_Task brief_
Please mark each of the following statements as yes or no according to the chemical safety board article, and quote the words of the article that decide it. (a) The board completed 10 incident investigation reports over the last year. (b) The 2020 explosion at the Watson Grinding and Manufacturing facility followed a release of propane. (c) Fire burned at the Port Neches plant for less than a week.

_Source extract_
------
US chemical safety board steps up accident probes

New report continues surge of investigations, despite internal upheaval

by Jeff Johnson, special to C&EN
July 6, 2023 | A version of this story appeared in Volume 101, Issue 22


A chemical plant with black smoke billowing out.
Credit: US Chemical Safety and Hazard Investigation Board
Fire burned at TPC Group's chemical plant in Port Neches, Texas, for more than a month in 2019.

A new report by the US Chemical Safety and Hazard Investigation Board (CSB) continues the board’s push to clear up a troubling backlog of incident investigations. It demonstrates that, despite upheaval in the last few years, the CSB has made progress in its core mandate of determining the root causes of chemical-related, primarily industrial, accidents.

Over the last year, the board completed 10 incident investigation reports, a record for this small, independent federal agency. Historically, the annual completion rate was about three reports, sometimes fewer, resulting in a big backlog of incomplete investigations and growing criticism over delays from communities, companies, and members of Congress.

The most recent report, released June 29, is an investigation of a 2020 propylene release and explosion at the Watson Grinding and Manufacturing facility in Houston. Two workers and a nearby resident were fatally injured, and hundreds of neighboring homes were damaged. It highlights two key safety issues at the firm: the lack of a comprehensive process safety management program to control the risks of its thermal spray coating operations and an ineffective emergency response plan.
------
_Extracted records_
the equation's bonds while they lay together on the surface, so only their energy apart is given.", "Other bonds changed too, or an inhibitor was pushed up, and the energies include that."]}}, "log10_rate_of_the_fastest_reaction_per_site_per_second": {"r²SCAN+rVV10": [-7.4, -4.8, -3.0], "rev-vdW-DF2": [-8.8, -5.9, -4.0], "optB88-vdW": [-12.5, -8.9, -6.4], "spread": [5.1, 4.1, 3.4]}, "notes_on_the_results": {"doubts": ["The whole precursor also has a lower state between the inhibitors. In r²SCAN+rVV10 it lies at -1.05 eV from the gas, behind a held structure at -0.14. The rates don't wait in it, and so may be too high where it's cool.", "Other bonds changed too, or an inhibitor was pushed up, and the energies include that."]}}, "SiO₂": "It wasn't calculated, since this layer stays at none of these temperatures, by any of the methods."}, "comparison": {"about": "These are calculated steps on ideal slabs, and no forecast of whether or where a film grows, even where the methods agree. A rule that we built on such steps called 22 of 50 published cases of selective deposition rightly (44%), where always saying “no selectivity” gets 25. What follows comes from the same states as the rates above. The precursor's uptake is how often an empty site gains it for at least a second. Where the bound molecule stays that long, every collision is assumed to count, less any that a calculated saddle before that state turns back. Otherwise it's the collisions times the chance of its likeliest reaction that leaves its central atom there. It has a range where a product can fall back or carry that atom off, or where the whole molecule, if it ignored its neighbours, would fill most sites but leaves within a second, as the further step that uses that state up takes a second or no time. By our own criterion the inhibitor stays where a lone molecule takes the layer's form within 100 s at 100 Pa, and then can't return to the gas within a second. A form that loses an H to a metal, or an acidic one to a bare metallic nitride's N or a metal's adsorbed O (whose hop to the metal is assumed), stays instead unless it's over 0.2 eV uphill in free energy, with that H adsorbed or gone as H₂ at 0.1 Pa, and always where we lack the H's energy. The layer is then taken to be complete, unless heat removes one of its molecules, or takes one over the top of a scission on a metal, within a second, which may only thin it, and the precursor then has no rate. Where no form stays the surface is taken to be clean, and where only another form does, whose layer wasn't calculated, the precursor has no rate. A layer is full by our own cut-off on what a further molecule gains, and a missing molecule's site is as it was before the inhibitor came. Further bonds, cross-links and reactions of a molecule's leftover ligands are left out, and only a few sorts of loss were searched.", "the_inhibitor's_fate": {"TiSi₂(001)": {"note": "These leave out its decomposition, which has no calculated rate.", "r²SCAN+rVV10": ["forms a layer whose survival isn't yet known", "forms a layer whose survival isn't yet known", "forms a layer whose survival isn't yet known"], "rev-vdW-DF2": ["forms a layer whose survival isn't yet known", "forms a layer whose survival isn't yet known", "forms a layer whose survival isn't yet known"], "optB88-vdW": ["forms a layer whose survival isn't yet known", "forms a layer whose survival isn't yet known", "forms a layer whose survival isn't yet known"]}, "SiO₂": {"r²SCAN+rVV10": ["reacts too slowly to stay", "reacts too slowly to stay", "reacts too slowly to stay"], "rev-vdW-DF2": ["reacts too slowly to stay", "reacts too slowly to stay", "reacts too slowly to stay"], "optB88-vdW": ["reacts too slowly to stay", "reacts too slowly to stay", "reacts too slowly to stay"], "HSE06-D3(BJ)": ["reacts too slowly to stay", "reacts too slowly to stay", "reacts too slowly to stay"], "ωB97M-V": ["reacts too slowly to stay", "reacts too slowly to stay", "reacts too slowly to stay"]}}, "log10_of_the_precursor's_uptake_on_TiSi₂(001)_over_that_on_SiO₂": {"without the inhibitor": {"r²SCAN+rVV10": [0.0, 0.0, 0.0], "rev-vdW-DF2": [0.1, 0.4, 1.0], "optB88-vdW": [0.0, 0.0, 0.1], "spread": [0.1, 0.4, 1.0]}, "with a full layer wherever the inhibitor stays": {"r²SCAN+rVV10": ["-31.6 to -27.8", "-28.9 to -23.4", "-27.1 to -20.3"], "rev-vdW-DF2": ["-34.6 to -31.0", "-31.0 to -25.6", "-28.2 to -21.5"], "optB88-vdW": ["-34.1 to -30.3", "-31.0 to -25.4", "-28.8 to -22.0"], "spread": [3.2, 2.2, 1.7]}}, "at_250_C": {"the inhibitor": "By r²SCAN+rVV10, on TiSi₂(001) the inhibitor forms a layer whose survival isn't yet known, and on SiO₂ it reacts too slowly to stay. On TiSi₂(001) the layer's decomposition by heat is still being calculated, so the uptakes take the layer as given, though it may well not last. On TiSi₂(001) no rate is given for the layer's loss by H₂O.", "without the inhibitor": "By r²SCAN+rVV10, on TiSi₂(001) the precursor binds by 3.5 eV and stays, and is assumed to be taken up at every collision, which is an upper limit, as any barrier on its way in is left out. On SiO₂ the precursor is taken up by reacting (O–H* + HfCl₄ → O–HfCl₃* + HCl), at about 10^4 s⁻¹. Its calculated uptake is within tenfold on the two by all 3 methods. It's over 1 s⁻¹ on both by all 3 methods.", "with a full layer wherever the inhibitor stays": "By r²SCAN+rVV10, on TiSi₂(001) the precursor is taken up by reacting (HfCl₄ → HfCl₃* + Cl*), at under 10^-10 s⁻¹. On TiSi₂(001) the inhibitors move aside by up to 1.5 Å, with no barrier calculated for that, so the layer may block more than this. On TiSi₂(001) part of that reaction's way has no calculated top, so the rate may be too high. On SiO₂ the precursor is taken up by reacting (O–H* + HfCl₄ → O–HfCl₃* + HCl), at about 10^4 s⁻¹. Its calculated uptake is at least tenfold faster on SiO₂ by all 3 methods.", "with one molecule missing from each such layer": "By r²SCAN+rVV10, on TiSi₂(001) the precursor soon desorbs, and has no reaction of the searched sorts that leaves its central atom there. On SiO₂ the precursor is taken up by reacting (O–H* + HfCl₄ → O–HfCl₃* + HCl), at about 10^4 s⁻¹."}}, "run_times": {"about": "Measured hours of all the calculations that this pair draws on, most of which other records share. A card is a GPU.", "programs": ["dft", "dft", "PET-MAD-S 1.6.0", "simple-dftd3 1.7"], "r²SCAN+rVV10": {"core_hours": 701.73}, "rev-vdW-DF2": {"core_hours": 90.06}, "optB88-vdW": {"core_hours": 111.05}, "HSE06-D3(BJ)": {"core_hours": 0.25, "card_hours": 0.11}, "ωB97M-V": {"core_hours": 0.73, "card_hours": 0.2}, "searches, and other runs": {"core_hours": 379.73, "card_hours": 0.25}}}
------
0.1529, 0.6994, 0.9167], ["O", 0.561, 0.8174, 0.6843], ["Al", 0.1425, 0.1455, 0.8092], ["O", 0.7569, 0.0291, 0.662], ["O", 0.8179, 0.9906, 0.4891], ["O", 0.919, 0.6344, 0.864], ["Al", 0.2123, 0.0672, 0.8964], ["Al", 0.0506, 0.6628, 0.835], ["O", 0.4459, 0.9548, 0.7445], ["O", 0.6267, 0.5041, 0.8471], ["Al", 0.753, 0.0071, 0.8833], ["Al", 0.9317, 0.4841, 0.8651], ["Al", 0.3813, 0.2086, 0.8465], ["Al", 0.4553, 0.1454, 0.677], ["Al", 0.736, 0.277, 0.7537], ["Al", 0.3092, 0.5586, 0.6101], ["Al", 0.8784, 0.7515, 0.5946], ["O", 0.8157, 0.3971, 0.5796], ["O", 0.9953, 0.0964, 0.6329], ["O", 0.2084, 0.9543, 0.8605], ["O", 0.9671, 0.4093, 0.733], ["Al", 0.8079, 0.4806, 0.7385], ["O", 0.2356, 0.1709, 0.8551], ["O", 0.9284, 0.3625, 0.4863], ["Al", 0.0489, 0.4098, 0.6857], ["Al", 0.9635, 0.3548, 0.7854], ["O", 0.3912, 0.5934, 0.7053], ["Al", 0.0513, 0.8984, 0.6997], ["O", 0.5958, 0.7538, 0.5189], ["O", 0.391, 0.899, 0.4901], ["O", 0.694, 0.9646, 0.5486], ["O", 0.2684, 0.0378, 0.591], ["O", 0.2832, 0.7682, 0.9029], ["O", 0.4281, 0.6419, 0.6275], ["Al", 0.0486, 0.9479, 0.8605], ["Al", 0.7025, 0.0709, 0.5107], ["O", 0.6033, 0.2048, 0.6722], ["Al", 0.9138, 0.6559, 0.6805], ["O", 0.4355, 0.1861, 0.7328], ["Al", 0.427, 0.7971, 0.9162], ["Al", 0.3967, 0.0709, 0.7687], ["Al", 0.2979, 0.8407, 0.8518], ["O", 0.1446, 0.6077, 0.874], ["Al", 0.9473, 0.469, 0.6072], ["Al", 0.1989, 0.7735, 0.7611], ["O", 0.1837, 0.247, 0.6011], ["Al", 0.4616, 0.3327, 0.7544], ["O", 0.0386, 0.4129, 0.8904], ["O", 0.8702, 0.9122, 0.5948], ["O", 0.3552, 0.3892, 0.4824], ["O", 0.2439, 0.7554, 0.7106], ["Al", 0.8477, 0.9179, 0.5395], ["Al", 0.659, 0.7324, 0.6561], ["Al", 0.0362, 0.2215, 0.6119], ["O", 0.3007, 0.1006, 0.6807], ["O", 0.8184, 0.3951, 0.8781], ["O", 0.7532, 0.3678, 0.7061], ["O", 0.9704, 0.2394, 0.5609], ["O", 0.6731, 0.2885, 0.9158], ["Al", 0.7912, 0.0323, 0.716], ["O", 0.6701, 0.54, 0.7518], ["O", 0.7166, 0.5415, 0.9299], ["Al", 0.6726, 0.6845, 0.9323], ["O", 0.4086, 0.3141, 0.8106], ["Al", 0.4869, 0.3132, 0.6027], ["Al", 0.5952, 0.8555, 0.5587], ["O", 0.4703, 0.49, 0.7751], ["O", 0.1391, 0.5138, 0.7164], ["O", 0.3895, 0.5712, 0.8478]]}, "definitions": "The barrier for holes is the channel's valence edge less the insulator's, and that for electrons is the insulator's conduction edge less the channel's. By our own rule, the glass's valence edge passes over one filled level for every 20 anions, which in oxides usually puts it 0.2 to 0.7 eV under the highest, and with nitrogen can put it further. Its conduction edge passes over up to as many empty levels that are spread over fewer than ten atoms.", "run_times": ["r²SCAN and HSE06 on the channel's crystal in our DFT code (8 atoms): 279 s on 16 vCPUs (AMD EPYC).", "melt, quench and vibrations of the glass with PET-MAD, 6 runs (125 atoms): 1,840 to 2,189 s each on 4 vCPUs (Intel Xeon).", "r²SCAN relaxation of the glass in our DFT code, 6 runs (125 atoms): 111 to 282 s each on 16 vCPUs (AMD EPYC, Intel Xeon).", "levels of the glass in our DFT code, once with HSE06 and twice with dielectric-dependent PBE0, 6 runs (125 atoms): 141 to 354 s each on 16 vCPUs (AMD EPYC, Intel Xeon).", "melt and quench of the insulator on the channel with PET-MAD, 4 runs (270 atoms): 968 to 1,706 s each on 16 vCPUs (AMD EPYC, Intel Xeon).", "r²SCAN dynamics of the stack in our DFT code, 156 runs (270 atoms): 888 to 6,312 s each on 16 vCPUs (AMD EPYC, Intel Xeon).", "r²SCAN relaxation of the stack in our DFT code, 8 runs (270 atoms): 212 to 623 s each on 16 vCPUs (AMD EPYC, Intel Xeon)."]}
------
_Result of this exercise_
(a) Yes: "Over the last year, the board completed 10 incident investigation reports"
(b) No: "a 2020 propylene release and explosion at the Watson Grinding and Manufacturing facility in Houston"
(c) No: "for more than a month in 2019"